"I suppose you think I ought to be a golden-haired baby-face with no body and two useless little wings?"It is difficult -- well, really impossible -- for us to conceptualize angels. They are pure spirit, but that's not something you can really depict in art. When one really contemplates their office, however, the idea of portraying them as chubby babies with wings does seem rather ridiculous. Julie notes in her post about angels:
Charles Wallace stared at the great creature. "I might be simpler if you were." -- From Madeleine L'Engle's A Wind in the Door
An important thing to remember about angels is that they are terrifying. I am not sure when angels started to be domesticated, but nearly every time one appears in the Bible, the humans are frightened. So much so that angels had to start saying phrases like, "Fear not!" and "Do not be afraid, for you have found favor with God."The Catechism defines angels succinctly: "Angels are spiritual creatures who glorify God without ceasing and who serve his saving plans for other creatures" (CCC 350). Angels are more glorious and perfect than all visible creatures, including humans (CCC 330).

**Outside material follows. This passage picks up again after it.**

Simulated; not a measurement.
{"formula": "CdZn4Te4Se", "space_group": "Imm2", "property": "point defect", "of": {"defect": "Se on Te's site", "site": ["Te", "4d", 0, 0.1029, 0.2845]}, "method": {"name": "HSE06 supercell at one k-point, with the atoms held where r²SCAN+rVV10 left them after a search in PBEsol, and corrected for its size", "program": "VASP 6.6.1, with our DFT code for the band gap and the permittivities, and pydefect 0.10.1 for the correction"}, "notes": ["An electron that might trap itself beside it wasn't sought. Only the nearest neighbours are listed, so longer bonds may be left out.", "The remaining notes are on the crystal's structure and ground state.", "The gap in r²SCAN+rVV10 is typically 20 to 30% too narrow, by our tests.", "With spin–orbit coupling a gap in r²SCAN+rVV10 is usually too narrow, so it needn't be nearer the real one than the gap without."], "structure": {"cell": {"a": 4.304, "b": 21.417, "c": 6.097}, "sites": [["Cd", "2a", 0, 0, 0], ["Zn", "4d", 0, 0.2029, 0.0334], ["Zn", "4d", 0, 0.4032, 0.0313], ["Te", "4d", 0, 0.1029, 0.2845], ["Te", "4d", 0, 0.3027, 0.2844], ["Se", "2b", 0, 0.5, 0.2459]], "relaxed_in": "r²SCAN+rVV10", "starting_structure": "a calculated one, made by putting other elements into a structure from the Materials Project or the Crystallography Open Database and relaxing it with the learned potential PET-OMat"}, "values": {"host_band_gap_eV": 2.03, "stable_charges": [0], "transition_levels": []}, "ground_state": {"method": "r²SCAN+rVV10", "program": "our DFT code", "energy_above_hull_meV_per_atom": 13, "magnetic_order": "none"}, "notes_on_the_results": {"notes": ["Charges from +2 to −2 were calculated, in a supercell of 50 atoms whose images lie 10.5 Å apart. There, at one mean-value k-point, away from Γ, VASP relaxed 18 defect structures with PBEsol, and then, with r²SCAN+rVV10, the best at each charge that the defect held. A relaxation stops, often at its first step in the second functional, once it is predicted to gain under 4 meV more in the first or 8 meV in the second, and that gain is counted. One that runs out of steps may have up to 50 meV left. The size correction (after Kumagai and Oba) uses a static permittivity of 10.3. Of two sites it is on the one that is lowest at a charge of 0, by 0.02 eV in PBEsol. Its other charges were started only there, and on another site its levels may differ.", "VASP then ran HSE06 on one of the defect's structures and on the perfect cell, with the atoms held. Those are the states that were stable in r²SCAN or might become so, and the hybrid hasn't tested any other charge. The valence-band top is the perfect cell's highest level, moved by r²SCAN's step from its k-point to the true top, and the gap of 2.0 eV is HSE06's by our DFT code. These values leave out spin–orbit coupling, which narrows the ground state's gap by 0.23 eV.", "The defect is neutral at every Fermi level, with no level found in the gap. No positive state was found to be stable in the gap. No negative state was found to be stable in the gap.", "Counting from the valence-band top, the study from r²SCAN+rVV10's energies, in the same gap, has no level in the gap.", "At a charge of 0, it has 3 Zn at 2.49 Å and 1 Cd at 2.69 Å, where Te had 3 Zn at 2.63 Å and 1 Cd at 2.81 Å."], "on_the_method": {"known_error": "This sort of defect wasn't checked systematically, but donors' levels deeper than 0.1 eV were 0.3 eV from measured ones on average, and anion vacancies' 0.5 eV."}}, "run_times": {"this_property": ["Our DFT code, r²SCAN single point, 2 runs (10 atoms): 8 s (36 k-points) and 19 s (200 k-points) on 4 vCPUs (AMD EPYC 9R45).", "Our DFT code, r²SCAN single point with band energies, 2 runs (10 atoms, 36 k-points): 14 s (bands at 4 k-points) and 42 s (bands at 60 k-points) on 4 vCPUs (Intel Xeon).", "Our DFT code, HSE06 single point (10 atoms, 48 k-points): 87 s on 16 vCPUs (AMD EPYC).", "Our DFT code, r²SCAN single point with band energies (10 atoms, 100 k-points, bands at 4 k-points): 13 s on 4 vCPUs (AMD EPYC).", "Our DFT code, r²SCAN DFPT Γ-point phonons, permittivity and Born charges with their ground state (10 atoms, 64 k-points, 432-point k-mesh for the density and further k-points of its own for the field's response): 2.0 min on 16 vCPUs (AMD EPYC).", "pydefect, finite-size charge corrections, 14 runs: 2 to 3 s each on 4 vCPUs, summing to 30 s.", "Its runs, timed or not, include those on the perfect crystal, and the semilocal search for the defect's structures."]}}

Angels have been a part of our salvation history since the very beginning. Their work can be seen throughout the Old Testament and especially in the New, announcing the Incarnation of Christ, protecting Jesus as a baby, serving Him in the desert, strengthening Him in the garden at Gethsemane, and announcing His resurrection (CCC 332, 333).

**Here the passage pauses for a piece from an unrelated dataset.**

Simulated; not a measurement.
{"film": "amorphous In–Ga–Zn oxide (In:Ga:Zn = 1:3:2)", "defect": "one added H", "series": "Added H atoms in amorphous In–Ga–Zn oxide (In:Ga:Zn = 1:3:2), from site to site", "method": "Plane-wave PAW DFT in our DFT code, at the one k-point (¼, ¼, ¼) and at the film's own fixed lattice. r²SCAN found the structures, with the middle of a smooth cutoff at 330 eV in the searches and then at 540 eV. HSE06, DD-PBE0 and HISS are single points at those structures, at 510 eV. DD-PBE0 has 1/ε∞ = 0.294 of exact exchange, by the film's calculated ε∞, and HISS is a double range-separated hybrid. An even number of electrons was relaxed without spin, and then tested for a lower magnetic state in r²SCAN, but in the hybrids only at saddles with a narrow gap. \"HSE06, relaxed\" is no single point, but has each structure converged again in HSE06. At each charge DFT relaxed starting structures about the site, and for a full shell that stayed there a learned potential proposed more. The lowest form at the site was taken, which needn't be the lowest in the cell. Where hops were searched, it then settled, step by step, into any lower minimum that it reaches, with its electrons kept, over less than 0.2 eV or before any hop, and values are for the settled form unless they say otherwise. H was searched throughout one sphere, of radius 3.5 Å about an O, so its forms lie at different places. At +1 it's a hydroxyl. At −1 it was searched as H⁻ on metal, and separately as a hydroxyl beside two electrons that metals trap, and a level takes the lower of those in each method unless it says otherwise. That second search mostly began by drawing two metals together as the O between them made way. It had no learned potential, hops or settling, so how fast its form arises is unknown, and charge 0 wasn't started from it. A hop moves an O or H by over 1.5 Å to another site, or changes what an H is bonded to. It keeps any trapped electrons all the way, and in r²SCAN has a barrier back of at least 0.15 eV. Its barrier is r²SCAN's highest saddle over the start, with no zero-point energy or correction for images. Where it has several, another may be higher in a hybrid or with its zero-point energy, and so slower. Its end may fall further. A single hop may be undone, so these aren't the activation energies of diffusion. Climbing-image nudged elastic bands (NEBs) ran towards the likeliest neighbouring minima. A saddle was sought at each hump, and any that converged was relaxed down both sides, until saddles, or NEBs with no hump, joined the two ends. The lowest hops found are given, with each sort of end in turn. Rates are from harmonic transition-state theory with quantum modes, times Skodje and Truhlar's tunnelling factor for a parabolic barrier. A prefactor is the rate over exp(−barrier/kT), so it includes the zero-point energy, which the barrier leaves out. Every method's rate has r²SCAN's prefactor, in which any other mode within 15 cm⁻¹ of zero counts as 15. The modes are the whole cell's, at the lower cutoff. Structures and charges are r²SCAN's. In, Ga and Zn count as bonded to O within 2.65, 2.35 and 2.5 Å, and to H within 2.45, 2.2 and 2.25. A bond to O is broken or made if it passes that by 0.15 Å on both sides. Coordinates are in Å from the O, the vacant site, the H or the middle of two H.", "film's_making": "The film is modelled by 8 cubic, periodic and stoichiometric cells of 168 atoms, with no surface and no hydrogen of their own. A learned potential cooled each from a melt, at 10 K/ps from 1,900 to 700 K, at no pressure. r²SCAN relaxed the cells to zero pressure, though a cube keeps a shear stress of about 1 GPa, and aged them: it put a vacancy (neutral, and +2) or a proton at each O, or a hydride beside each metal atom, relaxed, undid that and relaxed again, and kept any form that was over 0.04 eV lower with no O–O or metal–metal bond. A wider search can still find lower ones. A sputtered or ALD film isn't made so, and its structure may differ.", "known_errors": "At 34 sites r²SCAN's search was repeated with twice the effort and another seed. Of their 50 lowest barriers, 37 stayed within 0.05 eV. The rest moved by a median of 24%, and three several-fold, mostly as the defect began in another form. At the full cutoff and with opposite finite differences, 12 hops' r²SCAN prefactors moved by 0.08 of a decade (root mean square; 20%), but the harmonic approximation itself wasn't tested. Converged again in cells eight times as large, in r²SCAN at the lower cutoff, 61 barriers moved by 0.10 eV (root mean square; 12% of their mean), and most where the defect rearranges the film widely. Nine more had saddles whose filled level lay over r²SCAN's conduction edge or within 0.3 eV of it, and at least four of those ionised. Even with their electrons kept at the defect, the nine fell by 25% on average (17% in HSE06 at those structures), and two by over 75%. At the same structures, 31 r²SCAN barriers differed in VASP by 0.05 eV (root mean square; 6%). Against the RPA at the same structures, 36 barriers of defects with H were on average 12% lower in r²SCAN, and 7 to 8% in HSE06 and DD-PBE0, while HISS's scattered by 12%. For 24 of bare vacancies, the root mean square difference was 5% in HSE06 and DD-PBE0, 10% in r²SCAN and 14% in HISS.", "lab_check": "We found no measurement of single hops in a film, or of H⁻'s, so only H⁺'s long-range diffusion was tested. For H⁺ in crystalline In₂O₃, HSE06's diffusivity at 450 °C was 6 times the measured one, within our bar of 30 times, but its activation energy was 44% (0.21 eV) too high, which misses our bar of 25%. In amorphous InGaZnO₄, HSE06's diffusivity (a geometric mean of eight cells) was off from four measured ones by a factor of 14 (from the logarithms' root mean square), within the bar of 30, being about 60 times too low at 100 °C and 9 times too high at 400. Its activation energy was 61% (0.49 eV) over the slope through those four, which misses the bar of 25%, and the other methods' were 52 to 73% over. The four are from one study, by way of a later paper's figure, of films rich in H whose ratio we took to be 1:1:1, and don't lie on one line: deuterium's slope up to 200 °C is 0.89 eV, and H's from 300 °C is 1.29. In crystalline ZnO, where we set no bar as measured slopes disagree, HSE06's diffusivity at 300 °C was about 85 times two measured ones, which traps may lower. Models of films' anneals and transistors' drift that were built on like calculations have missed their tests against measurements.", "cell": {"atoms": "In12 Ga36 Zn24 O96", "side_Å": 12.77, "film's_density_g/cm³": 5.48}, "site": "cell 6, site 142, an O that was chosen at random, apart from its cell's others", "charges": [{"charge": "+1", "start": {"hydrogen_is": "a hydroxyl", "hydrogen": [{"nearest_O_Å": 1.002, "next_O_Å": 1.68, "between_those_O_Å": 2.67, "nearest_O's_metals": "Ga at 1.88 Å (5 O), Zn at 1.96 Å (4 O)", "Bader_charge_e": 0.62}]}, "search": "20 relaxations at neighbouring places, 28 NEBs and 39 saddles", "hops": [{"hop": "the proton moves to another O", "saddles_on_the_way": 2, "H_moves_Å": [0.77], "film's_change": {"furthest_move": "Ga by 0.97 Å", "move_over_0.5_Å": "1 Ga", "bonds_broken": "1 Ga–O and 1 Zn–O", "bonds_made": "1 In–O and 1 Ga–O"}, "saddle": {"its_unstable_mode_moves_most": "H", "hydrogen": [{"nearest_O_Å": 1.106, "next_O_Å": 1.4, "between_those_O_Å": 2.5, "nearest_O's_metals": "Ga at 1.98 Å (5 O), Zn at 2.05 Å (4 O), Ga at 2.08 Å (5 O)", "Bader_charge_e": 0.62}], "atoms_within_3.5_Å_of_the_moving_H_xyz": "H 0.00 0.00 0.00; O -1.07 0.22 0.18; O 1.37 -0.23 -0.16; Zn 1.05 -1.65 -1.37; Zn -1.25 2.15 -0.48; Ga 2.03 -0.28 1.55; Ga -1.42 -0.25 2.18; O 0.49 -0.37 2.59; Ga -2.46 -0.62 -0.95; O -0.73 -1.49 -2.20; O 0.45 2.53 -1.29; O 1.75 1.81 1.63; Ga 1.84 2.52 -0.07; Zn 0.05 2.24 2.55", "imaginary_wavenumber_cm⁻¹": 209}, "end": {"hydrogen_is": "a hydroxyl", "hydrogen": [{"nearest_O_Å": 0.976, "next_O_Å": 2.04, "between_those_O_Å": 2.98, "nearest_O's_metals": "Ga at 1.98 Å (4 O), Zn at 2.10 Å (4 O), Ga at 2.20 Å (5 O)", "Bader_charge_e": 0.59}]}, "end_over_the_start_eV": {"r²SCAN": 0.02, "HSE06": 0.07, "DD-PBE0": 0.07, "HISS": 0.03, "HSE06, relaxed": 0.06}, "barrier_eV": {"r²SCAN": 0.27, "HSE06": 0.33, "DD-PBE0": 0.36, "HISS": 0.42, "HSE06, relaxed": 0.32}, "barrier's_range_across_methods": {"eV": 0.15, "percent_of_their_mean": 44}, "zero-point_change_eV": -0.1, "rates": {"100 °C": {"prefactor_THz": 230.0, "log10_of_the_rate_per_second": {"r²SCAN": 10.7, "HSE06": 9.9, "DD-PBE0": 9.5, "HISS": 8.6, "HSE06, relaxed": 10.0}, "range_in_decades": 2.0, "H's_rate_over_D's": 2.0}, "250 °C": {"prefactor_THz": 110.0, "log10_of_the_rate_per_second": {"r²SCAN": 11.4, "HSE06": 10.9, "DD-PBE0": 10.6, "HISS": 10.0, "HSE06, relaxed": 10.9}, "range_in_decades": 1.4, "H's_rate_over_D's": 1.6}, "400 °C": {"prefactor_THz": 74.0, "log10_of_the_rate_per_second": {"r²SCAN": 11.8, "HSE06": 11.4, "DD-PBE0": 11.2, "HISS": 10.7, "HSE06, relaxed": 11.5}, "range_in_decades": 1.1, "H's_rate_over_D's": 1.4}}}, {"hop": "the proton moves to another O", "saddles_on_the_way": 2, "H_moves_Å": [3.81], "film's_change": {"furthest_move": "O by 0.77 Å", "move_over_0.5_Å": "2 O", "bonds_broken": "1 Ga–O", "bonds_made": "1 In–O and 3 Zn–O"}, "saddle": {"its_unstable_mode_moves_most": "H", "hydrogen": [{"nearest_O_Å": 1.03, "next_O_Å": 1.57, "between_those_O_Å": 2.44, "nearest_O's_metals": "Ga at 1.90 Å (4 O), Ga at 2.01 Å (5 O), In at 2.29 Å (5 O)", "Bader_charge_e": 0.63}], "atoms_within_3.5_Å_of_the_moving_H_xyz": "H 0.00 0.00 0.00; O 0.34 0.51 0.83; O -0.45 0.32 -1.47; Ga 0.87 1.96 -0.47; Ga -1.30 0.94 1.69; O -0.97 -2.09 1.43; Ga -2.23 0.78 -1.36; Zn -0.24 -1.36 -2.36; O -2.64 0.87 0.45; In 1.95 -0.33 2.22; Zn 0.58 -2.96 0.40; O 2.29 1.41 -1.45; O -0.70 -2.92 -1.09; O 2.18 -2.08 1.20; O -0.28 3.09 -1.32; O 1.64 2.91 0.99", "imaginary_wavenumber_cm⁻¹": 134}, "end": {"hydrogen_is": "a hydroxyl", "hydrogen": [{"nearest_O_Å": 0.988, "next_O_Å": 1.69, "between_those_O_Å": 2.63, "nearest_O's_metals": "Ga at 1.88 Å (4 O), Zn at 1.93 Å (4 O)", "Bader_charge_e": 0.62}]}, "end_over_the_start_eV": {"r²SCAN": 0.29, "HSE06": 0.27, "DD-PBE0": 0.25, "HISS": 0.2, "HSE06, relaxed": 0.28}, "barrier_eV": {"r²SCAN": 0.88, "HSE06": 0.89, "DD-PBE0": 0.9, "HISS": 0.95, "HSE06, relaxed": 0.9}, "barrier's_range_across_methods": {"eV": 0.07, "percent_of_their_mean": 8}, "zero-point_change_eV": -0.04, "rates": {"100 °C": {"prefactor_THz": 4.8, "log10_of_the_rate_per_second": {"r²SCAN": 0.8, "HSE06": 0.6, "DD-PBE0": 0.5, "HISS": -0.1, "HSE06, relaxed": 0.6}, "range_in_decades": 0.9, "H's_rate_over_D's": 1.4}, "250 °C": {"prefactor_THz": 3.7, "log10_of_the_rate_per_second": {"r²SCAN": 4.1, "HSE06": 3.9, "DD-PBE0": 3.9, "HISS": 3.5, "HSE06, relaxed": 3.9}, "range_in_decades": 0.7, "H's_rate_over_D's": 1.2}, "400 °C": {"prefactor_THz": 3.2, "log10_of_the_rate_per_second": {"r²SCAN": 6.0, "HSE06": 5.8, "DD-PBE0": 5.8, "HISS": 5.4, "HSE06, relaxed": 5.8}, "range_in_decades": 0.5, "H's_rate_over_D's": 1.2}}}, {"hop": "the proton moves to another O", "saddles_on_the_way": 2, "H_moves_Å": [3.01], "film's_change": {"furthest_move": "Zn by 1.11 Å", "move_over_0.5_Å": "1 Zn, 1 Ga and 3 O", "bonds_broken": "1 Ga–O and 2 Zn–O", "bonds_made": "1 In–O, 1 Ga–O and 4 Zn–O"}, "saddle": {"its_unstable_mode_moves_most": "H", "hydrogen": [{"nearest_O_Å": 1.136, "next_O_Å": 1.34, "between_those_O_Å": 2.47, "nearest_O's_metals": "Ga at 2.01 Å (5 O), Ga at 2.04 Å (4 O), Zn at 2.06 Å (4 O)", "Bader_charge_e": 0.62}], "atoms_within_3.5_Å_of_the_moving_H_xyz": "H 0.00 0.00 0.00; O -0.32 0.24 1.06; O 0.46 -0.39 -1.20; Zn 1.83 -0.99 -0.05; Zn -1.88 -1.06 0.71; Ga -0.33 2.28 1.15; O -2.12 -1.12 -1.26; O 1.33 2.51 0.46; Ga -0.22 -1.80 -2.38; Zn 0.73 0.95 -2.75; Ga 0.01 0.05 3.03; O -1.74 2.70 0.07; O -1.16 -2.91 0.92; O 1.87 -2.35 1.40; O 3.19 -0.03 0.98", "imaginary_wavenumber_cm⁻¹": 502}, "end": {"hydrogen_is": "a hydroxyl", "hydrogen": [{"nearest_O_Å":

In fact, the Catechism asserts that Christ Himself is "the center of the angelic world":
They are his angels: "When the Son of man comes in his glory, and all the angels with him..." They belong to him because they were created through and for him: "for in him all things were created in heaven and on earth, visible and invisible, whether thrones or dominions or principalities or authorities - all things were created through him and for him." They belong to him still more because he has made them messengers of his saving plan: "Are they not all ministering spirits sent forth to serve, for the sake of those who are to obtain salvation?" (CCC 331)We join with the angels during the Mass to praise God ("Glory to God in the highest" and "Holy, holy, holy, Lord God of hosts"), and we ask for their assistance, which they are constantly giving us (CCC 335).

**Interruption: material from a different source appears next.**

-1.141", "Si 0.018 -1.766 -2.322", "O -0.355 0.304 1.016", "P -0.847 -0.775 2.046", "O -2.180 -0.458 2.615", "O 0.283 -0.793 3.131", "O -0.884 -2.159 1.329", "O -3.244 1.862 1.803", "O 2.631 -1.123 0.108", "O 2.552 0.312 2.397", "O 1.292 -3.405 0.837", "H -1.061 3.091 0.155", "H 3.170 1.735 -1.234", "H 1.861 1.283 -3.224", "H 2.006 3.544 -2.354", "H -4.205 0.742 -1.052", "H -3.104 1.863 -2.903", "H -3.540 -0.523 -3.015", "H -0.278 -1.047 -3.574", "H 1.207 -2.629 -2.480", "H -1.136 -2.545 -1.841", "H 1.398 -0.818 -0.639", "H -2.918 1.011 2.202", "H 1.166 -0.380 2.872", "H -3.196 2.522 2.512", "H 0.006 -2.644 1.148", "H -2.251 2.140 0.757", "H 3.447 -1.005 -0.403", "H 2.706 -0.551 0.915", "H 2.456 1.271 2.277", "H 3.288 0.199 3.021", "H 1.949 -2.705 0.616", "H 1.639 -3.853 1.624"], "saddle 6": ["O -1.479 2.262 -0.054", "Si -0.470 0.913 -0.624", "O 0.679 1.913 -1.192", "Si 2.026 1.989 -2.145", "O -1.595 0.260 -1.615", "Si -3.198 0.365 -2.013", "O 0.612 -0.605 -1.161", "Si 0.158 -1.772 -2.307", "O -0.336 0.353 0.936", "P -0.915 -0.673 1.968", "O -2.273 -0.297 2.446", "O 0.146 -0.688 3.119", "O -0.962 -2.082 1.307", "O -3.079 2.070 1.739", "O 2.639 -1.124 0.298", "O 2.446 0.418 2.527", "O 1.219 -3.362 0.967", "H -1.604 3.026 -0.637", "H 3.183 1.396 -1.436", "H 1.795 1.267 -3.418", "H 2.283 3.420 -2.417", "H -4.029 0.106 -0.816", "H -3.500 1.709 -2.556", "H -3.447 -0.668 -3.043", "H -0.077 -1.111 -3.603", "H 1.335 -2.666 -2.388", "H -1.024 -2.525 -1.851", "H 1.447 -0.795 -0.592", "H -2.841 1.163 2.117", "H 1.040 -0.265 2.917", "H -2.895 2.722 2.436", "H -0.074 -2.592 1.186", "H -2.285 2.216 0.832", "H 3.501 -1.065 -0.143", "H 2.676 -0.521 1.082", "H 2.358 1.373 2.369", "H 3.138 0.329 3.203", "H 1.514 -3.797 1.782", "H 1.888 -2.663 0.778"]}, "run_times": ["search by a learned potential (OrbMol-v2) plus a model of solvation (39 atoms): 1,511 s on 32 vCPUs (AMD EPYC).", "convergence of saddles, with the descents to their ends, by B3LYP-D4 in C-PCM water, in PySCF, 7 runs (39 atoms): 1,490 to 1,876 s each on 16 vCPUs (AMD EPYC, Intel Xeon).", "relaxation of the lowest candidates by B3LYP-D4 in C-PCM water, in PySCF, 7 runs (39 atoms): 821 to 1,442 s each on 16 vCPUs (AMD EPYC, Intel Xeon).", "vibrations by B3LYP-D4 in C-PCM water, in PySCF, 26 runs (39 atoms): 910 to 1,715 s each on 32 vCPUs (AMD EPYC, Intel Xeon).", "def2-TZVPD single points in PySCF, in four functionals in SMD water, and in ωB97M-V also in C-PCM and a vacuum, 14 runs (39 atoms): 717 to 1,377 s each on 16 vCPUs (AMD EPYC, Intel Xeon).", "search by a learned potential (OrbMol-v2) plus a model of solvation, 3 runs (18 to 21 atoms): 213 to 1,065 s each on 16 vCPUs (AMD EPYC).", "relaxation of the lowest candidates by B3LYP-D4 in C-PCM water, in PySCF, 3 runs (18 to 21 atoms): 309 to 395 s each on 8 vCPUs (AMD EPYC).", "vibrations by B3LYP-D4 in C-PCM water, in PySCF, 3 runs (18 to 21 atoms): 315 to 582 s each on 16 vCPUs (AMD EPYC).", "search by a learned potential (OrbMol-v2) plus a model of solvation, 2 runs (6 to 8 atoms): 18 to 161 s each on 4 vCPUs (AMD EPYC).", "relaxation of the lowest candidates by B3LYP-D4 in C-PCM water, in PySCF, 2 runs (6 to 8 atoms): 17 to 66 s each on 4 vCPUs (AMD EPYC).", "vibrations by B3LYP-D4 in C-PCM water, in PySCF, 2 runs (6 to 8 atoms): 21 to 79 s each on 4 vCPUs (AMD EPYC).", "def2-TZVPD single points in PySCF, in four functionals in SMD water, and in ωB97M-V also in C-PCM and a vacuum, 5 runs (6 to 21 atoms): 39 to 501 s each on 4 vCPUs (AMD EPYC)."]}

Most Catholics also believe in guardian angels. It is not a doctrine of the faith, but something that has been taken for granted since the earliest days of Christianity. Jesus says, "See that you despise not one of these little ones: for I say to you, that their angels in heaven always see the face of my Father who is in heaven" (Matthew 18:10). From this statement, the Church has inferred not only the Old Testament assumption that angels are God's ministers who sometimes attend to and protect particular people, but that each person has a particular angel from childhood.
"From its beginning until death, human life is surrounded by their watchful care and intercession" (CCC 336)I love angels because they remind me of how truly glorious and awesome our God is. To quote Julie yet again:
But our God is an awesome God - awesome in the "awe-inspiring" way. God is not our bro. God is not our homeboy. God is the Almighty one - the Alpha (first) and the Omega (last) - the one who is, the one who was, the one who will be (Revelation 1:8).God is not a grandfatherly old man with a long white beard, twiddling this thumbs as He whiles away the day on His throne. He is the almighty, the infinite, the holy trinity, the eternal, the one Who is, always has been, and always will be, and He is always surrounded by countless creatures forever singing His praise. He constantly directs these creatures be messengers to and protectors of us. How amazing is that?